Financial advisors particularly dislike Kiyosaki's dismissal of diversification and his encouragement of speculative investing. His later involvement in multi-level marketing and high-priced seminars has also damaged his credibility. The book itself doesn't push these things, but Kiyosaki's post-publication business ventures cast a shadow over the original work.

Who This Book Actually Helps

Best for: people in their 20s encountering financial literacy concepts for the first time, anyone raised with scarcity mindset around money who needs permission to think differently, entrepreneurs or would-be business owners looking for mindset shifts, people stuck in the "work-spend" cycle who need a wake-up call.

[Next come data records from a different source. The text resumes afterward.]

Relaxed structures from a DFT study of Fe in place of Ti paired with a vacancy of O at the head-to-tail 90° domain wall on (101) in tetragonal PbTiO3

They can include metastable forms and reference structures, such as a clean host or a free molecule. Learned potentials proposed many of the starting structures, and made any amorphous part.

The defect with the wall at one place (FeO155Pb52Ti51, charge +1, net moment 5 μB), relaxed in r2SCAN+rVV10:
259
Lattice="5.7218 7.7498 0 -5.7218 7.7498 0 2.3966 -0.0001 37.0891" pbc="T T T"
O 1.099 1.938 0.405
O 1.099 5.813 0.405
O 1.099 9.688 0.405
O 1.099 13.563 0.404
O -1.754 5.813 0.462
O 3.968 5.813 0.464
O -1.754 9.688 0.463
O 3.968 9.688 0.463
O -0.299 3.876 1.829
O -0.299 7.751 1.83
O 5.424 7.751 1.83
O -0.298 11.626 1.83
Ti -0.492 1.938 2.074
Ti -0.492 5.813 2.074
Ti -0.492 9.689 2.074
Ti -0.491 13.563 2.074
Pb 2.268 3.876 2.196
Pb -3.452 7.752 2.194
Pb 2.268 7.751 2.196
Pb 2.269 11.625 2.194
O 1.052 1.939 3.261
O -1.808 5.813 3.276
O 1.051 5.813 3.261
O 3.917 5.813 3.28
O -1.807 9.69 3.278
O 1.052 9.687 3.261
O 3.915 9.687 3.278
O 1.053 13.563 3.258
O 2.375 3.877 4.68
O 2.375 7.75 4.679
O -3.346 7.752 4.678
O 2.375 11.625 4.678
Ti -3.602 5.813 4.927
Ti 2.116 5.814 4.931
Ti -3.604 9.689 4.931
Ti 2.118 9.688 4.931
Pb -0.862 3.874 5.03
Pb -0.862 7.753 5.03
Pb 4.859 7.75 5.03
Pb -0.863 11.627 5.03
O 0.818 1.938 6.124
O -2.036 5.813 6.111
O 0.815 5.814 6.124
O 3.68 5.813 6.122
O -2.038 9.689 6.118
O 0.818 9.689 6.124
O 3.684 9.688 6.118
O 0.819 13.563 6.119
O -0.722 3.875 7.54
O -0.722 7.752 7.54
O 5.001 7.751 7.543
O -0.721 11.626 7.543
Ti -0.988 5.814 7.776
Ti 4.727 5.814 7.784
Ti -0.992 9.692 7.783
Ti 4.73 9.685 7.783
Pb 1.75 3.879 7.891
Pb 1.75 7.749 7.891
Pb -3.971 7.753 7.875
Pb 1.751 11.624 7.875
O 0.588 1.947 8.97
O -2.287 5.814 8.967
O 0.592 5.814 8.969
O 3.446 5.814 8.999
O -2.286 9.69 8.984
O 0.588 9.68 8.971
O 3.435 9.687 8.984
O 0.591 13.563 8.953
O 1.91 3.88 10.406
O 1.91 7.747 10.406
O -3.821 7.756 10.386
O 1.901 11.621 10.386
Ti 1.647 1.934 10.622
Ti 1.636 5.814 10.637
Ti 1.647 9.693 10.622
Ti 1.624 13.563 10.609
Pb -1.342 3.86 10.712
Pb -1.342 7.767 10.712
Pb 4.38 7.729 10.772
Pb -1.341 11.648 10.772
O 0.359 1.965 11.841
O -2.516 5.814 11.784
O 0.336 5.814 11.826
O -2.504 9.697 11.826
O 0.359 9.662 11.841
O 3.218 9.68 11.826
O 0.339 13.563 11.811
O 3.203 5.814 11.87
O -1.191 3.884 13.213
O -1.191 7.743 13.214
O 4.528 7.757 13.279
O -1.194 11.62 13.279
Ti -1.514 5.814 13.415
Pb 1.294 3.796 13.506
Pb 1.294 7.831 13.507
Ti -1.449 9.678 13.49
Ti 4.273 9.699 13.489
Ti 4.237 5.814 13.559
Pb -4.435 7.732 13.615
Pb 1.287 11.645 13.615
O -2.788 5.814 14.627
O 0.066 5.813 14.648
O 0.146 2.009 14.675
O 0.146 9.618 14.675
O -2.748 9.698 14.684
O 2.974 9.679 14.684
O 0.122 13.564 14.654
O 2.976 5.814 14.804
Ti 1.087 5.814 16.124
O -4.306 7.761 16.074
O 1.416 11.615 16.074
O 1.559 3.947 16.204
O 1.558 7.68 16.203
Ti 1.239 1.97 16.351
Ti 1.239 9.657 16.351
Ti 1.179 13.563 16.353
Pb -1.798 3.895 16.509
Pb -1.798 7.732 16.509
Pb 4.079 7.88 16.462
Pb -1.643 11.497 16.462
O -0.105 1.928 17.504
O -2.976 5.813 17.519
O -0.031 5.813 17.516
O -2.934 9.653 17.498
O -0.105 9.699 17.504
O 2.788 9.724 17.498
O -0.171 13.563 17.478
O 3.95 3.935 18.853
O 3.949 7.691 18.853
O -1.671 7.763 18.953
O 4.051 11.613 18.953
Ti -1.875 5.813 19.246
Ti -1.88 9.713 19.239
Ti 3.842 9.662 19.239
Pb 0.897 3.913 19.338
Pb 0.897 7.713 19.338
Fe 3.944 5.813 19.407
Pb 6.619 7.75 19.368
Pb 0.897 11.625 19.368
O 2.489 1.954 20.396
O -0.366 5.813 20.377
O 2.371 5.813 20.411
O 5.36 9.608 20.368
O 2.489 9.672 20.397
O -0.361 9.768 20.368
O 2.526 13.563 20.428
O 5.48 5.813 20.462
O 0.976 3.858 21.783
O 0.976 7.768 21.784
O 6.799 7.752 21.806
O 1.077 11.623 21.806
Ti 1.046 5.812 22.027
Ti 1.004 1.933 22.078
Ti 1.004 9.692 22.078
Ti 1.008 13.562 22.103
Pb 3.829 3.843 22.219
Pb -1.863 7.713 22.194
Pb 3.829 7.781 22.219
Pb 3.859 11.66 22.194
O 2.442 1.976 23.218
O -0.44 5.813 23.233
O 2.435 5.813 23.216
O 2.442 9.65 23.218
O 2.478 13.563 23.237
O 5.318 5.813 23.287
O -0.432 9.717 23.253
O 5.29 9.658 23.253
O 3.902 3.882 24.641
O 3.902 7.742 24.641
O -1.81 7.76 24.637
O 3.911 11.615 24.637
Ti -1.595 5.812 24.892
Ti 4.124 5.812 24.931
Ti -1.603 9.688 24.923
Ti 4.119 9.686 24.923
Pb 1.352 3.882 25.041
Pb 1.352 7.742 25.041
Pb 7.088 7.746 25.048
Pb 1.366 11.628 25.048
O 2.576 1.941 26.087
O -0.282 5.812 26.083
O 2.573 5.812 26.089
O 5.439 5.812 26.113
O -0.283 9.69 26.098
O 2.576 9.684 26.087
O 5.439 9.684 26.098
O 2.577 13.562 26.083
O 1.261 3.876 27.507
O 1.261 7.749 27.507
O 6.989 7.751 27.508
O 1.267 11.624 27.508
Ti 1.512 1.939 27.781
Ti 1.513 5.812 27.781
Ti 1.512 9.685 27.781
Ti 1.516 13.562 27.777
Pb 4.49 3.875 27.905
Pb -1.235 7.746 27.899
Pb 4.49 7.75 27.905
Pb 4.487 11.628 27.899
O -0.05 5.812 28.948
O 2.822 1.94 28.957
O 2.822 5.812 28.958
O 5.678 5.812 28.955
O -0.048 9.687 28.951
O 2.822 9.685 28.957
O 5.674 9.687 28.951
O 2.825 13.562 28.955
O 4.37 3.875 30.378
O -1.353 7.75 30.375
O 4.37 7.75 30.378
O 4.369 11.625 30.375
Ti -1.099 5.812 30.641
Ti 4.626 5.813 30.643
Ti -1.098 9.687 30.642
Ti 4.624 9.688 30.642
Pb 1.882 3.876 30.759
Pb 1.882 7.75 30.759
Pb 7.603 7.75 30.757
Pb 1.882 11.625 30.757
O 3.057 1.937 31.813
O 0.211 5.812 31.819
O 3.057 5.813 31.814
O 5.934 5.813 31.823
O 0.211 9.686 31.821
O 3.056 9.688 31.813
O 5.933 9.689 31.821
O 3.056 13.562 31.812
O 1.75 3.875 33.239
O 1.75 7.75 33.239
O 7.471 7.75 33.238
O 1.749 11.625 33.238
Ti 1.993 1.938 33.499
Ti 1.994 5.813 33.499
Ti 1.993 9.688 33.499
Ti 1.993 13.563 33.498
Pb 4.981 3.875 33.607
Pb -0.74 7.75 33.607
Pb 4.981 7.751 33.607
Pb 4.982 11.625 33.607
O 3.306 1.938 34.686
O 0.429 5.813 34.669
O 3.306 5.813 34.687
O 6.151 5.813 34.67
O 0.429 9.688 34.669
O 3.305 9.688 34.686
O 6.151 9.688 34.669
O 3.305 13.563 34.685
O 4.826 3.876 36.08
O -0.896 7.75 36.079
O 4.826 7.75 36.08
O 4.826 11.625 36.079
Pb 2.269 3.876 36.429
Ti -0.713 5.813 36.351
Ti 5.008 5.813 36.352
Pb 2.269 7.751 36.429
Pb 7.991 7.75 36.428
Ti -0.713 9.688 36.351
Ti 5.008 9.688 36.351
Pb 2.269 11.626 36.428

The defect with the wall at one place (FeO155Pb52Ti51, charge +1, net moment 5 μB), relaxed in r2SCAN+rVV10:
259
Lattice="5.7218 7.7498 0 -5.7218 7.7498 0 2.1353 -0.0001 37.0891" pbc="T T T"
O 1.095 1.938 0.404
O 1.095 5.813 0.404
O 1.095 9.688 0.404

Skip it if: you're looking for specific, actionable investment advice (read The Simple Path to Wealth by JL Collins or The Bogleheads' Guide to Investing instead), you prefer evidence-based financial planning, you're put off by motivational hype, or you need practical systems rather than philosophical frameworks.

For better alternatives: Your Money or Your Life by Vicki Robin offers similar concepts with more structure. The Millionaire Next Door by Thomas Stanley provides research-backed insights into wealth-building. I Will Teach You to Be Rich by Ramit Sethi gives tactical advice for millennials. For real estate specifically, The Book on Rental Property Investing by Brandon Turner is far more practical.

The bottom line: Rich Dad Poor Dad is a flawed but influential book. It challenges conventional thinking about money and work in ways that can be genuinely helpful—particularly for people who've never questioned the "go to school, get a job, save for retirement" path. But it's also vague, repetitive, and potentially misleading if taken too literally. Read it for the mindset shift, then look elsewhere for actual financial strategy.

Sample Highlights

1

"In school we learn that mistakes are bad, and we are punished for making them. Yet, if you look at the way humans are designed to learn, we learn by making mistakes. We learn to walk by falling down. If we never fell down, we would never walk."

2

"Winners are not afraid of losing. But losers are. Failure is part of the process of success. People who avoid failure also avoid success."

3

"The single most powerful asset we all have is our mind. If it is trained well, it can create enormous wealth in what seems to be an instant."

4

"You're only poor if you give up. The most important thing is that you did something. Most people only talk and dream of getting rich. You've done something."